[SOLVED] Falcon vs Wandisco Non-stop

Falcon vs Wandisco Non-stop

Use case is: I need to copy all my data from a HDFS cluster to another cluster with the same set up of masters and slaves and I will release the previous cluster and start running my jobs in the new cluster.

I have read about Apache Falcon and Wandisco non-stop Hadoop which helps in this mirroring. But I'm not sure of other advantages they offer when I have them as part of my eco system (which will be more advantageous? - It will depend on my use case but I want to know if there are any in particular). Can an analogy of Falcon vs Wandisco be provided, depending on your experience with them?

Solution

(Disclaimer: I work at WANdisco.)

My view is that the products are complementary. Falcon does a lot of things besides data transfer, like setting up data workflow stages. WANdisco's products do active-active data replication (which means that data can be used equivalently from both the source and target clusters).

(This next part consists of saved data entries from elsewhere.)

Estimates, from a fitted model

Columns: ML-estimated work function [eV]; ML-estimated Debye temperature [kelvins]; ML-estimated heat conductivity [W m⁻¹ K⁻¹]; ML-estimated bulk modulus B [GPa]; ML-estimated Young's modulus [GPa]
Al$_{3}$Ba 2.70 322 16 45.7 77
Zn$_{1.11}$Sn$_{0.89}$N$_{2}$ 4.59 457 27 139 184
Cr$_{2}$Ho$_{6}$GdB$_{16}$ 3.64 602 6.9 175 315
La$_{0.92}$Ca$_{0.08}$B$_{6.2}$ 2.72 766 80 172 298
SnSb2O4 5.23 260 2.3 44.9 60
LaO3 4.54 369 2.5 111 116
Ta$_{3}$Si 4.12 283 13 210 275
TbTeBr 4.70 161 1.4 25.5 36.7
LiBr$_{0.3}$Cl$_{0.7}$ 4.58 344 1.8 32.0 47.6
MgB$_{6}$ 4.12 1127 22 168 347
In$_{4}$S$_{3}$ 4.28 225 1.0 34.1 49.6
FeTlI$_{4}$ 4.57 105 0.54 13.4 17.2
Te$_{2}$As$_{2}$S 5.09 206 1.0 37.9 51
Co$_{0.15}$Pd$_{0.85}$ 5.12 300 61 188 168
WC$_{0.967}$Te$_{0.04}$ 4.90 588 59 370 580
Ca$_{0.05}$Pr$_{0.95}$ 3.00 149 7.7 28.8 35.7
BaH$_{6}$CClF$_{3}$ 4.56 262 1.1 21.0 25.1
cubic ZrC$_{0.8554}$O$_{0.0546}$ (space group Fm$\bar{3}$m) 3.55 661 28 215 384
PtP3 5.23 435 23 169 227
HfP$_{3}$ 4.69 403 10 116 169
SnP$_{2}$Se$_{6}$ 4.82 172 1.4 25.6 29.5
CrSe4 4.82 190 2.3 24.7 39.2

LiSnN (F-43m)
functional: ML-DFT (r2SCAN)
remark: without LO-TO splitting
highest Γ-point phonon frequency: 495 cm-1

CuAl2PS2 (I-4m2)
functional: ML-DFT (r2SCAN)
remark: without LO-TO splitting
highest Γ-point phonon frequency: 493 cm-1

Surrogate-model predictions for known or invented materials

the rhombohedral Sb(0001)/cubic Co₂MnSi(111) interface was studied in ML-r2SCAN+rVV10, where its Φ(film) − Φ(substrate) equals 0.22 eV. AlSe₃Sn (space group P3̄1m) was studied in ML-r2SCAN+rVV10 and r2SCAN, where its mean longitudinal optical phonon energy equals 29.8 meV. TaCo3Ga2 (space group P-3m1) was studied in ML-r²SCAN, where its atomization energy per atom with SOC equals 4.79 eV atom⁻¹. Hf₂LaO₂Zr₃ (space group Cmcm) was studied in ML-r²SCAN, where its energy of cohesion equals 6.41 eV atom⁻¹. Within ML-r²SCAN, ReN (rhenium mononitride) (space group R3̄c) is found to have an average imaginary part of the interband relative permittivity (800–2500 nm) of 24.5. F on the Se site in CaMg₃Se₄ (space group P3̄m1) (Δμ at the growth limit of lowest defect ΔHf) was studied in ML-r2SCAN with HSE06 band edges (remark: further charges may be stable), where its formation energy E_f of the defect with charge +1 for a Fermi level at the top of the valence band equals -1.08 eV. Within ML-r²SCAN, Mo₃Rh (space group Imma) is found to have a plasmonic figure of merit −ε′/ε″ at 633 nm of 0.11. CuAg2Zn (space group P4/mmm) was studied in ML-r²SCAN, where its total density of states (TDOS) at EF equals 0.273 per eV per atom.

# Values estimated by a neural network for possibly hypothetical materials (not calculations)

Compound; Symmetry; System; Method; Remark; Result
Ga₄AlN₅; C222₁, No. 20; neutral point defect Vac_N, N-rich limit; ML-r2SCAN; -; formation energy 4.0 eV
Sc₂MnIn₂N₃ (112); I4/mmm, No. 139; -; ML-r2SCAN+rVV10; -; work function Φ 3.6 eV
In-B-O glass (cation ratio In:B = 51:49); -; -; ML-r2SCAN+rVV10; a learned potential made the glass; Young modulus 86 GPa
Sc₂O₃; C2/m, No. 12; point defect Cl_O, at the allowed chemical potentials that minimize its formation energy; ML-r2SCAN with HSE06 band edges; further charges may be stable; defect formation energy with E_F halfway between the VBM and CBM 0.2 eV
Neural-network predictions for known or invented materials.

ML-r²SCAN gives Na4GeO3 (Cc, No. 9) a m_e* of 1.5 m₀.

ML-r²SCAN predicts that SrCuF6 (P-1) has a m_e* of 7 m₀.

ML-r²SCAN+rVV10 predicts that C5H9NO2PbS (P21) has a m_e* of 1.5 m₀.

ML-r²SCAN gives Sr4Sb2O (P-1) a m_e* of 0.4 m₀.

ML-r²SCAN gives CsCa3Ta3HgAs4O22 (P-31c) a m_e* of 0.8 m₀.

ML-r²SCAN gives SrAl2C2 (P63/mmc, No. 194) a m_e* of 0.4 m₀.

ML-r²SCAN+U gives BaCeV2O8 (P-3m1, No. 164) a m_e* of 26 m₀.

ML-r²SCAN gives Cs2K2OsO4 (C222, No. 21) a m_e* of 12 m₀.

ML-r²SCAN gives LiScGeO4 (P4122, No. 91) a m_e* of 0.6 m₀.

ML-r²SCAN+rVV10 predicts that K8IBr7 (R3) has a m_e* of 0.4 m₀.

ML-r²SCAN gives Fr3RbZn2H8 (P-3m1) a m_e* of 0.5 m₀.

ML-r²SCAN, without spin-orbit coupling, over all directions gives BiMg2GaO6 (Cm) a m_e* of 0.4 m₀.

In your use case, if you use Falcon then you're actually using DistCP to copy data to your new cluster. You might do an initial transfer to get the bulk of the data over, and then at some point you need to do a final cutover to pick up all the deltas, and then you can let applications run on the new cluster.

If you did the data transfer with WANdisco's products, you could use both clusters at the same time as the replication engine coordinates the changes using a Paxos algorithm. That might make an incremental migration easier.

Other scenarios where you'll notice a difference between a continuous active-active replication compared to DistCP are things like backup and disaster recovery and ingesting into multiple data centers. Hope that helps.